What matters is not what one believes but what is real, what is true. The more one trades according to what he has gleaned second or third or tenth-hand rather than what he has determined for himself through objective methods, the more likely he is to continue to struggle and eventually fail.
 
My remarks were not addressed to you personally either. It should not be difficult to come up with a list of members who habitually insist that X doesn't work or Y is a waste of time or that if one doesn't do Z he may as well quit. This is an open thread with many readers.

I'll reiterate my point, in the event that it was missed:

What matters is not what one believes but what is real, what is true. The more one trades according to what he has gleaned second or third or tenth-hand rather than what he has determined for himself through objective methods, the more likely he is to continue to struggle and eventually fail.

Yes, all well said.
 
any technicality together with candle patterns are useless if not taken in the proper market conditions, also in forex is a must to weight the relative strength with one another (not sure what needs to be done with indices, stocks or other, I am sure others know better then myself in regard): long the strong against the weak, short the weak against the strong.
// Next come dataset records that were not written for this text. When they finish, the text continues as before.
Relaxed structures: Fm-3m Ca(111) on P63/mmc BaAgSb(10-10)

10 cells of Ca(111) on 3 of BaAgSb(10-10), with [2-31] along [1-21-3]; the film is strained by +3.3% and −3.1% in the plane and +0.0% along its normal. The learned potential PET-MAD placed the film on the substrate, for up to three pairs of terminations. DFT then relaxed up to 6 Å on each side of the interface, with the rest of the substrate held and the rest of the film rigid, and the same atoms of each slab alone.

The interface (Ag36Ba36Ca40Sb36), relaxed in r2SCAN+rVV10:
148
Lattice="4.8441 9.2083 0 -9.6881 9.2083 0 0 0 50.4" pbc="T T F"
Ag -2.42 6.901 6.797
Ag 2.424 6.901 6.797
Ag -2.42 16.109 6.797
Sb -4.842 6.899 7.859
Sb 0.002 6.899 7.859
Sb -4.842 16.107 7.859
Ba -2.421 4.609 9.348
Ba 2.423 4.609 9.348
Ba -7.262 9.203 9.345
Ba -2.418 9.203 9.345
Ba 2.426 9.203 9.345
Ba -2.421 13.817 9.348
Sb 0.003 2.301 10.598
Sb -4.841 11.509 10.598
Sb 0.003 11.509 10.598
Ag -4.843 6.907 10.661
Ag 0.001 6.907 10.661
Ag -4.843 16.116 10.661
Ag -2.417 2.301 12.082
Sb -7.266 6.906 12.061
Sb -2.422 6.906 12.061
Sb 2.422 6.906 12.061
Ag -7.261 11.51 12.082
Ag -2.417 11.51 12.082
Ba 0 0 13.465
Ba -4.844 4.604 13.465
Ba 0 4.604 13.465
Ba -4.844 9.208 13.465
Ba 0 9.208 13.465
Ba -4.844 13.812 13.465
Sb -2.422 2.302 14.863
Ag -7.266 6.906 14.863
Ag -2.422 6.906 14.863
Ag 2.422 6.906 14.863
Sb -7.266 11.51 14.863
Sb -2.422 11.51 14.863
Ag 0 2.302 16.262
Sb -4.844 6.906 16.262
Sb 0 6.906 16.262
Ag -4.844 11.51 16.262
Ag 0 11.51 16.262
Sb -4.844 16.115 16.262
Ba -2.422 4.604 17.66
Ba 2.422 4.604 17.66
Ba -7.266 9.208 17.66
Ba -2.422 9.208 17.66
Ba 2.422 9.208 17.66
Ba -2.422 13.812 17.66
Sb 0 2.302 19.058
Ag -4.844 6.906 19.058
Ag 0 6.906 19.058
Sb -4.844 11.51 19.058
Sb 0 11.51 19.058
Ag -4.844 16.115 19.058
Ag -2.422 2.302 20.457
Sb -7.266 6.906 20.457
Sb -2.422 6.906 20.457
Sb 2.422 6.906 20.457
Ag -7.266 11.51 20.457
Ag -2.422 11.51 20.457
Ba 0 0 21.855
Ba -4.844 4.604 21.855
Ba 0 4.604 21.855
Ba -4.844 9.208 21.855
Ba 0 9.208 21.855
Ba -4.844 13.812 21.855
Sb -2.422 2.302 23.253
Ag -7.266 6.906 23.253
Ag -2.422 6.906 23.253
Ag 2.422 6.906 23.253
Sb -7.266 11.51 23.253
Sb -2.422 11.51 23.253
Ag 0 2.302 24.652
Sb -4.844 6.906 24.652
Sb 0 6.906 24.652
Ag -4.844 11.51 24.652
Ag 0 11.51 24.652
Sb -4.844 16.115 24.652
Ba -2.422 4.604 26.05
Ba 2.422 4.604 26.05
Ba -7.266 9.208 26.05
Ba -2.422 9.208 26.05
Ba 2.422 9.208 26.05
Ba -2.422 13.812 26.05
Ag -4.849 6.948 27.431
Ag 0.013 6.903 27.449
Sb -0.011 11.462 27.431
Ag -4.853 16.112 27.446
Sb 0.008 2.294 27.453
Sb -4.832 11.515 27.479
Ag -2.422 2.308 28.799
Sb -7.294 6.932 28.879
Sb -2.418 6.927 28.895
Sb 2.444 6.886 28.902
Ag -2.419 11.447 28.89
Ag -7.257 11.519 28.851
Ba -0.037 13.844 29.995
Ba 0.016 4.625 30.198
Ba -4.88 9.148 30.209
Ba 0.043 9.159 30.18
Ba 4.811 9.198 30.238
Ba -4.779 13.802 30.282
Sb -2.542 2.464 31.578
Sb -7.362 11.538 31.641
Sb -2.274 11.362 31.722
Ag -4.835 11.118 32.982
Ag -0.419 13.549 33.131
Ag 0.361 4.139 33.591
Ca -2.418 5.137 33.603
Ca 0.268 10.941 33.928
Ca -1.003 1.549 34.044
Ca -6.548 13.509 34.037
Ca -2.811 9.114 34.065
Ca -5.819 6.925 34.16
Ca 0.902 7.18 34.171
Ca -7.176 10.184 34.449
Ca -2.984 12.951 34.427
Ca -4.734 16.497 34.445
Ca 0.059 3.885 36.773
Ca -4.108 4.636 36.955
Ca -1.183 7.469 37.284
Ca 1.868 10.152 37.306
Ca 2.834 6.542 37.449
Ca -4.94 8.486 37.395
Ca -5.718 12.152 37.377
Ca -8.854 9.422 37.518
Ca -1.932 11.129 37.474
Ca -2.968 15.002 37.484
Ca -2.196 3.226 40.526
Ca 0.711 5.988 40.526
Ca -3.165 6.909 40.526
Ca -7.04 7.83 40.526
Ca 3.617 8.751 40.526
Ca -0.258 9.671 40.526
Ca -4.133 10.592 40.526
Ca -8.009 11.513 40.526
Ca -1.227 13.355 40.526
Ca -5.102 14.276 40.526
Ca -0.406 1.724 43.624
Ca -1.375 5.407 43.624
Ca -5.25 6.328 43.624
Ca 1.532 8.17 43.624
Ca -2.344 9.091 43.624
Ca -6.219 10.011 43.624
Ca 0.563 11.853 43.624
Ca -3.312 12.774 43.624
Ca -7.188 13.695 43.624
Ca -4.281 16.457 43.624

The strained slab of Fm-3m Ca(111) alone (Ca40), relaxed in r2SCAN+rVV10:
40
Lattice="4.8441 9.2083 0 -9.6881 9.2083 0 0 0 22.4" pbc="T T F"
Ca -0.898 1.654 6.503
Ca 2.01 4.418 6.502
Ca -1.865 5.337 6.505
Ca -5.743 6.255 6.501
Ca 1.043 8.1 6.502
Ca -2.834 9.019 6.5
Ca -6.711 9.937 6.501
Ca 0.072 11.78 6.505
Ca -3.8 12.7 6.509
Ca -4.774 16.383 6.501
Ca -0.077 3.812 9.614
Ca -3.952 4.735 9.615
Ca 2.829 6.574 9.612
Ca -1.044 7.497 9.613
Ca -4.919 8.418 9.614
Ca -8.798 9.336 9.613
Ca 1.861 10.258 9.614
Ca -2.016 11.178 9.615
Ca -5.892 12.099 9.616
Ca -2.982 14.864 9.615
Ca -2.16 3.21 12.801
Ca 0.747 5.972 12.801
Ca -3.128 6.893 12.801
Ca -7.004 7.814 12.801
Ca 3.653 8.735 12.801
Ca -0.222 9.655 12.801
Ca -4.097 10.576 12.801
Ca -7.972 11.497 12.801
Ca -1.191 13.339 12.801
Ca -5.066 14.26 12.801
Ca -0.37 1.708 15.9
Ca -1.339 5.391 15.9
Ca -5.214 6.312 15.9
Ca 1.568 8.154 15.9
Ca -2.307 9.075 15.9
Ca -6.183 9.995 15.9
Ca 0.599 11.837 15.9
Ca -3.276 12.758 15.9
Ca -7.151 13.679 15.9
Ca -4.245 16.441 15.9

Relaxed structures: HgS

Shear strain was applied to HgS between [110] and [001]. The strain is the decrease of the right angle between them, in hundredths of a radian. Only the atoms relaxed in the strained cells.

HgS (F-43m), relaxed in rMS-RPBEl (VASP):
{"group": "F-43m", "cell": {"a": 5.983}, "sites": [["Hg", "4a", 0, 0, 0], ["S", "4c", 0.25, 0.25, 0.25]]}

HgS (F-43m), +1.2% shear strain between [110] and [001], relaxed in PBEsol (VASP):
{"group": "Cm", "cell": {"a": 7.172, "b": 4.164, "c": 4.164, "beta": 124.81}, "sites": [["Hg", "2a", 0.5, 0.5, 0.9977], ["S", "2a", 0.25, 0.5, 0.2523]]}

HgS (F-43m), +1.2% shear strain between [110] and [001], relaxed in rMS-RPBEl (VASP):
{"group": "Cm", "cell": {"a": 7.286, "b": 4.231, "c": 4.231, "beta": 124.81}, "sites": [["Hg", "2a", 0.5, 0.5, 0.9978], ["S", "2a", 0.25, 0.5, 0.2522]]}

HgS (F-43m), +2.4% shear strain between [110] and [001], relaxed in PBEsol (VASP):
{"group": "Cm", "cell": {"a": 7.131, "b": 4.164, "c": 4.165, "beta": 124.35}, "sites": [["Hg", "2a", 0, 0, 0.9954], ["S", "2a", 0.25, 0.5, 0.2546]]}

HgS (F-43m), +2.4% shear strain between [110] and [001], relaxed in LDA (Quantum ESPRESSO):
{"group": "Cm", "cell": {"a": 7.049, "b": 4.116, "c": 4.117, "beta": 124.35}, "sites": [["Hg", "2a", 0, 0, 0.9951], ["S", "2a", 0.25, 0.5, 0.2549]]}

HgS (F-43m), +2.4% shear strain between [110] and [001], relaxed in r2SCAN (VASP):
{"group": "Cm", "cell": {"a": 7.191, "b": 4.199, "c": 4.199, "beta": 124.35}, "sites": [["Hg", "2a", 0, 0, 0.0048], ["S", "2a", 0.25, 0, 0.7452]]}

HgS (F-43m), +2.4% shear strain between [110] and [001], relaxed in rMS-RPBEl (VASP):
{"group": "Cm", "cell": {"a": 7.245, "b": 4.231, "c": 4.231, "beta": 124.35}, "sites": [["Hg", "2a", 0.5, 0.5, 0.9955], ["S", "2a", 0.25, 0.5, 0.2545]]}

HgS (F-43m), +3.6% shear strain between [110] and [001], relaxed in PBEsol (VASP):
{"group": "Cm", "cell": {"a": 7.091, "b": 4.164, "c": 4.165, "beta": 123.88}, "sites": [["Hg", "2a", 0, 0, 0.9931], ["S", "2a", 0.25, 0.5, 0.2569]]}

HgS (F-43m), +3.6% shear strain between [110] and [001], relaxed in LDA (Quantum ESPRESSO):
{"group": "Cm", "cell": {"a": 7.009, "b": 4.116, "c": 4.117, "beta": 123.88}, "sites": [["Hg", "2a", 0, 0, 0.9926], ["S", "2a", 0.25, 0.5, 0.2574]]}

HgS (F-43m), +3.6% shear strain between [110] and [001], relaxed in r2SCAN (VASP):
{"group": "Cm", "cell": {"a": 7.15, "b": 4.199, "c": 4.2, "beta": 123.88}, "sites": [["Hg", "2a", 0.5, 0.5, 0.0072], ["S", "2a", 0.25, 0, 0.7428]]}

HgS (F-43m), +3.6% shear strain between [110] and [001], relaxed in rMS-RPBEl (VASP):
{"group": "Cm", "cell": {"a": 7.203, "b": 4.231, "c": 4.231, "beta": 123.88}, "sites": [["Hg", "2a", 0.5, 0.5, 0.9933], ["S", "2a", 0.25, 0.5, 0.2567]]}
Zn 12.278 12.525 1.314
O 11.277 1.674 1.667
In 7.175 3.119 1.855
O 0.02 5.118 1.856
Zn 10.138 10.587 1.853
O 4.068 1.125 2.004
Zn 12.464 3.222 2.001
In 0.259 8.925 2.026
O 3.691 10.519 2.008
H 4.538 10.997 1.985
Zn 8.796 5.559 2.162
Zn 7.519 9.081 2.194
O 3.566 4.533 2.301
O 6.827 5.283 2.338
O 4.314 7.241 2.311
Zn 2.449 12.525 2.307
O 1.445 2.044 2.394
In 2.272 6.264 2.368
In 7.788 0.029 2.524
O 12.149 10.901 2.569
O 1.974 8.343 3.064
O 9.177 9.412 3.162
Zn 3.864 8.92 3.294
O 5.994 12.041 3.269
O 9.654 12.16 3.293
O 8.431 2.118 3.42
Zn 5.862 6.61 3.499
In 10.457 1.627 3.685
O 5.883 2.955 3.707
O 9.836 5.87 3.696
O 12.007 7.771 3.713
O 6.568 8.37 3.715
Zn 10.082 7.866 3.821
In 11.961 5.494 3.872
In 4.796 1.182 3.98
O 11.858 3.221 4.053
Zn 4.258 4.106 4.092
O 1.544 5.624 4.23
O 1.849 12.429 4.161
In 1.106 1.924 4.52
Zn 9.209 10.78 4.619
In 12.41 11.276 4.568
Zn 5.815 10.883 4.794
O 3.278 2.562 4.888
Zn 1.072 8.229 4.869
O 4.532 5.848 4.986
O 4.29 9.677 5.022
In 7.588 3.119 5.085
O 11.715 0.65 5.153
Zn 7.54 8.635 5.335
O 7.382 5.208 5.372
O 9.286 7.849 5.641
O 1.154 10.044 5.558
O 4.63 12.392 5.578
O 7.55 10.665 5.671
In 2.852 11.263 5.703
Zn 2.597 5.811 5.809
O 10.721 10.542 5.801
O 11.436 5.491 5.975
In 9.319 5.733 6.001
O 9.475 3.42 6.139
Zn 11.522 3.532 6.408
O 6.752 1.908 6.506
O 0.796 2.702 6.471
In 5.91 6.076 6.532
O 1.561 7.339 6.566
O 6.439 8.073 6.876
Zn 4.734 8.996 6.888
Zn 10.185 8.99 6.902
Zn 10.968 12.184 6.876
In 2.861 2.678 6.976
Zn 5.395 0.613 7.162
Zn 12.425 6.603 7.207
O 2.217 0.474 7.255
O 2.903 4.77 7.42
O 3.298 10.128 7.518
O 9.327 0.246 7.621
Zn 9.236 2.175 7.699
In 7.857 11.363 7.691
Zn 6.254 3.094 7.994
Zn 2.318 8.337 8.032
O 4.533 2.133 8.087
O 8.793 6.419 8.081
O 11.461 8.156 8.122
O 12.473 11.74 8.119
O 8.804 9.601 8.23
In 0.456 1.366 8.279
O 11.193 2.484 8.258
O 5.995 5.015 8.256
O 4.153 7.563 8.331
O 5.958 11.721 8.342
Zn 7.635 8.017 8.518
O 12.169 5.336 8.718
In 2.081 11.345 8.659
Zn 12.101 9.872 8.845
Zn 1.492 4.858 8.932
Zn 4.1 5.583 8.858
O 7.954 2.936 8.981
Zn 8.034 4.934 9.148
O 1.764 2.858 9.268
In 10.654 6.744 9.543
O 1.398 9.368 9.455
Zn 11.197 3.765 9.697
In 3.77 2.198 10.025
O 2.31 6.315 9.994
Zn 4.614 8.284 10.049
O 3.212 12.426 9.993
Zn 9.298 9.859 10.142
Zn 5.211 12.077 10.059
O 9.795 4.951 10.19
O 6.536 8.481 10.204
O 4.162 4.221 10.306
O 11.088 10.623 10.312
Zn 7.798 1.69 10.445
O 0.352 0.865 10.544
O 5.89 1.407 10.637
O 9.301 7.993 10.735
O 8.057 11.239 10.736
Zn 11.119 0.066 10.777
O 7.333 5.213 11.001
Zn 0.826 2.717 11.131
O 9.524 1.274 11.242
In 1.49 7.899 11.182
O 12.014 6.895 11.332
Zn 5.716 4.352 11.392
Zn 2.014 0.237 11.508
O 11.675 3.57 11.643
Zn 3.047 5.372 11.62
O 3.608 8.848 11.597
In 7.412 7.178 11.671
Zn 9.088 4.794 11.931
In 6.709 10.256 11.945
O 3.33 1.648 11.996
Zn 11.813 10.163 12.036
O 5.081 11.511 11.977
O 4.918 6.139 12.162
O 1.802 3.922 12.287
Zn 8.878 12.219 12.27
Zn 0.215 5.312 12.435
Zn 10.464 7.538 12.381

A periodic cell (HIn24O84Zn48, charge +1), relaxed in HSE06:
157
Lattice="12.5277 0 0 0 12.5277 0 0 0 12.5277" pbc="T T T"
O 1.018 9.425 0.049
Zn 10.326 2.466 0.121
In 5.309 1.05 0.172
Zn 2.802 10.31 0.23
O 10.83 11.779 0.202
O 1.89 6.587 0.359
O 5.524 3.29 0.513
O 8.973 6.536 0.49
Zn 4.581 7.844 0.483
O 6.562 8.523 0.537
O 1.584 12.021 0.657
O 7.305 1.163 0.88
O 10.998 8.999 0.926
O 9.006 3.734 0.961
O 8.041 10.911 1.124
In 2.959 2.851 1.2
Zn 5.151 5.175 1.34
Zn 12.279 12.514 1.32
O 11.269 1.661 1.673
In 7.187 3.111 1.858
O 12.455 5.087 1.856
Zn 10.143 10.584 1.869
O 4.067 1.14 2.003
Zn 12.452 3.204 2.028
In 0.254 8.923 2.032
O 3.701 10.533 2.005
H 4.542 11.008 1.974
Zn 8.805 5.545 2.149
Zn 7.532 9.079 2.199
O 3.561 4.52 2.299
O 6.831 5.269 2.343
O 4.313 7.258 2.318
Zn 2.46 12.518 2.308
O 1.442 2.037 2.408
In 2.312 6.287 2.372
In 7.782 0.034 2.534
O 12.152 10.893 2.584
O 1.972 8.356 3.052
O 9.188 9.407 3.172
Zn 3.856 8.941 3.293
O 5.995 12.064 3.279
O 9.635 12.165 3.3
O 8.447 2.126 3.426
Zn 5.86 6.613 3.478
In 10.461 1.612 3.681
O 5.896 2.94 3.706
O 9.842 5.871 3.689
O 12.014 7.771 3.708
O 6.576 8.363 3.704
Zn 10.09 7.859 3.831
In 11.963 5.499 3.86
In 4.792 1.19 3.974
O 11.858 3.198 4.076
Zn 4.269 4.093 4.086
O 1.545 5.648 4.202
O 1.853 12.429 4.165
In 1.11 1.906 4.526
Zn 9.222 10.774 4.622
In 12.415 11.273 4.571
Zn 5.81 10.903 4.795
O 3.28 2.561 4.894
Zn 1.074 8.234 4.863
O 4.54 5.833 4.989
O 4.292 9.687 5.024
O 11.714 0.633 5.137
In 7.6 3.108 5.085
Zn 7.535 8.628 5.33
O 7.405 5.186 5.373
O 1.166 10.055 5.538
O 9.28 7.839 5.643
O 4.616 12.406 5.569
O 7.549 10.658 5.66
In 2.855 11.267 5.705
Zn 2.591 5.817 5.801
O 10.731 10.537 5.807
O 11.437 5.485 5.957
In 9.329 5.725 5.993
O 9.476 3.414 6.139
Zn 11.525 3.513 6.372
O 6.741 1.928 6.499
O 0.806 2.68 6.467
In 5.935 6.052 6.505
O 1.552 7.34 6.565
O 6.417 8.046 6.853
Zn 4.707 8.97 6.878
Zn 10.172 8.984 6.906
Zn 10.975 12.177 6.882
In 2.858 2.677 6.973
Zn 5.386 0.626 7.153
Zn 12.408 6.606 7.198
O 2.217 0.478 7.272
O 2.881 4.763 7.411
O 3.286 10.139 7.511
O 9.318 0.24 7.595
Zn 9.245 2.172 7.698
In 7.855 11.366 7.657
Zn 6.249 3.092 8
Zn 2.305 8.342 8.038
O 4.517 2.138 8.089
O 8.791 6.415 8.065
O 11.452 8.162 8.13
O 12.485 11.754 8.13
O 5.981 5.016 8.228
O 8.781 9.612 8.219
In 0.468 1.37 8.292
O 11.207 2.474 8.255
O 4.133 7.575 8.346
O 5.989 11.757 8.34
Zn 7.622 8.012 8.485
O 12.166 5.348 8.715
In 2.091 11.352 8.661
Zn 4.093 5.581 8.838
Zn 1.487 4.862 8.932
Zn 12.117 9.874 8.865
O 7.958 2.941 8.978
Zn 8.033 4.944 9.146
O 1.757 2.857 9.279
In 10.667 6.746 9.547
O 1.407 9.378 9.468
Zn 11.185 3.778 9.681
In 3.765 2.209 10.025
O 2.296 6.312 10.014
O 3.215 12.422 9.997
Zn 4.623 8.287 10.061
Zn 9.291 9.87 10.122
Zn 5.224 12.105 10.058
O 9.789 4.97 10.186
O 6.544 8.46 10.183
O 4.161 4.22 10.287
O 11.085 10.624 10.317
Zn 7.803 1.697 10.44
O 0.357 0.866 10.554
O 5.891 1.428 10.639
O 9.336 8.006 10.73
Zn 11.125 0.064 10.78
O 8.057 11.216 10.779
O 7.319 5.27 10.992
Zn 0.815 2.724 11.133
In 1.494 7.885 11.202
O 9.52 1.264 11.251
O 12.019 6.897 11.326
Zn 5.707 4.388 11.382
Zn 2.023 0.251 11.511
O 11.665 3.569 11.626
Zn 3.022 5.356 11.627
In 7.484 7.228 11.635
O 3.612 8.835 11.618
Zn 9.062 4.814 11.922
O 3.337 1.667 11.995
Zn 11.803 10.155 12.043
In 6.706 10.287 11.997
O 5.108 11.543 11.98
O 4.846 6.093 12.194
O 1.794 3.909 12.308
Zn 8.892 12.209 12.282
Zn 10.488 7.534 12.388
Zn 0.204 5.306 12.459

A periodic cell (HIn24O84Zn48, charge -1), relaxed in r2SCAN:
157
Lattice="12.5277 0 0 0 12.5277 0 0 0 12.5277" pbc="T T T"
Zn 3.29 10.351 0.019
Zn 10.264 2.45 0.132
In 5.256 1.015 0.248
O 1.935 6.656 0.337
O 10.8 11.776 0.274
O 6.579 8.504 0.424
O 5.566 3.234 0.484
O 9.153 6.612 0.538
Zn 4.624 7.742 0.46
O 1.337 12.383 0.725
O 7.339 1.13 0.784
O 9.038 3.806 0.989
O 11.482 9.056 0.958
O 7.953 10.883 1.106
In 2.797 2.793 1.204
Zn 12.149 0.252 1.408
Zn 5.127 5.052 1.379
O 11.069 1.797 1.805
In 7.218 3.108 1.804
In 0.933 9.501 1.779
O 12.522 5.216 1.916
Zn 10.416 10.541 1.888
O 3.946 1.138 2.022
O 2.959 10.356 1.981
Zn 12.273 3.323 2.09
Zn 7.608 9.133 2.079
Zn 8.785 5.607 2.169
O 3.5 4.484 2.266
O 6.821 5.303 2.341
O 4.207 7.316 2.311
Zn 2.495 12.283 2.281
In 2.165 6.213 2.377
In 7.856 0.041 2.489
O 1.277 2.195 2.451
O 12.258 11.043 2.628
O 9.333 9.405 3.047
O 1.761 8.188 3.163
Zn 3.663 8.981 3.245
O 8.353 2.105 3.324
O 6.056 12.193 3.292
Zn 5.764 6.696 3.383
O 9.687 12.207 3.369
O 6.657 8.37 3.544
O 5.835 3 3.709
O 9.825 5.892 3.719
Zn 10.189 7.904 3.822
In 4.744 1.221 3.94
In 10.352 1.703 3.958
In 11.988 5.472 4.034
O 11.847 3.261 4.142
Zn 4.18 4.13 4.078
O 1.897 12.494 4.182
O 1.61 5.396 4.259
In 1.132 1.987 4.53
O 11.89 7.531 4.525
Zn 9.256 10.742 4.564
In 12.464 11.352 4.63
Zn 5.808 10.938 4.698
O 3.28 2.586 4.93
O 4.575 5.87 4.941
O 4.301 9.71 4.936
In 7.559 3.037 5.038
Zn 1.015 8.317 4.994
Zn 7.474 8.664 5.214
O 11.757 0.675 5.27
O 7.484 5.055 5.548
O 9.21 7.955 5.608
O 1.208 10.115 5.614
O 7.562 10.664 5.569
O 4.661 12.44 5.554
In 2.899 11.333 5.727
O 9.575 2.747 5.831
Zn 2.611 5.795 5.821
O 10.747 10.559 5.789
In 9.327 5.891 5.949
O 11.304 5.284 6.131
Zn 11.459 3.358 6.423
O 0.825 2.691 6.521
In 5.911 6.014 6.511
O 6.862 1.935 6.604
O 1.583 7.282 6.608
O 6.435 8.029 6.743
Zn 4.736 8.975 6.803
Zn 10.252 8.986 6.854
Zn 10.97 12.181 6.911
In 2.885 2.68 7.025
Zn 5.461 0.661 7.115
Zn 12.396 6.544 7.14
O 2.271 0.465 7.306
O 2.999 4.775 7.432
O 3.358 10.139 7.49
In 7.868 11.275 7.607
Zn 9.131 2.036 7.653
O 9.359 0.122 7.785
O 8.887 6.365 8.038
Zn 2.381 8.293 8.031
O 4.579 2.13 8.103
Zn 6.275 3.134 8.057
O 11.498 8.148 8.088
O 12.512 11.72 8.105
O 8.848 9.556 8.2
O 6.01 11.748 8.211
In 0.471 1.352 8.287
O 11.155 2.44 8.273
O 6.053 5.052 8.293
O 4.216 7.597 8.303
Zn 7.711 7.919 8.337
In 2.101 11.3 8.659
O 12.246 5.336 8.755
Zn 12.102 9.871 8.844
Zn 1.559 4.849 8.929
Zn 4.156 5.641 8.923
O 7.987 2.908 9.033
Zn 8.082 4.949 9.191
O 1.808 2.841 9.272
O 1.412 9.334 9.376
In 10.791 6.779 9.584
Zn 11.2 3.77 9.668
Zn 4.859 8.505 9.924
In 3.814 2.14 10.047
O 2.398 6.285 9.989
O 6.739 8.11 9.988
Zn 5.175 11.892 9.968
Zn 9.281 9.872 10.119
O 3.199 12.34 10.063
O 9.854 5.018 10.189
H 5.377 10.229 10.215
O 4.241 4.164 10.29
O 11.079 10.684 10.289
Zn 7.75 1.572 10.444
O 0.328 0.874 10.501
O 5.855 1.158 10.648
Zn 11.071 0.117 10.701
O 9.543 8.073 10.818
O 8.038 11.196 10.792
Zn 0.796 2.713 11.118
O 7.431 5.232 11.079
O 9.508 1.24 11.248
In 1.631 7.938 11.153
O 12.141 6.925 11.326
Zn 5.777 4.411 11.382
Zn 1.973 0.18 11.547
O 3.743 8.691 11.528
O 11.629 3.543 11.646
Zn 3.052 5.331 11.633
In 7.67 7.248 11.616
O 3.296 1.662 11.997
Zn 9.224 4.854 11.955
Zn 11.933 10.301 11.974
In 6.563 10.363 11.981
O 1.296 9.777 12.208
O 1.752 3.95 12.264
O 4.834 5.972 12.255
Zn 8.898 12.151 12.298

Here technicality are most of the time very effective.

There are some relative strength or cluster indicator around but I find them useless and only confusing but you can create your own with classic indicators which make sense most to you (rsi, macd and so on)

Myself before my trading day I weight 28 pairs, take notes in my excel sheet and trade only strength against weakness hoping they will continue......(with trend)

I also trade reversals (against the trend) at the previous extreme, here the previous analysis mentioned on pairs is not considered but I make sure before a test of the previous extreme (being a test, an undershoot or an overshoot) the counter traders market movers have already showed strong interest: an healthy pull back at least 2-3 times the average and a previous break of a major trend line.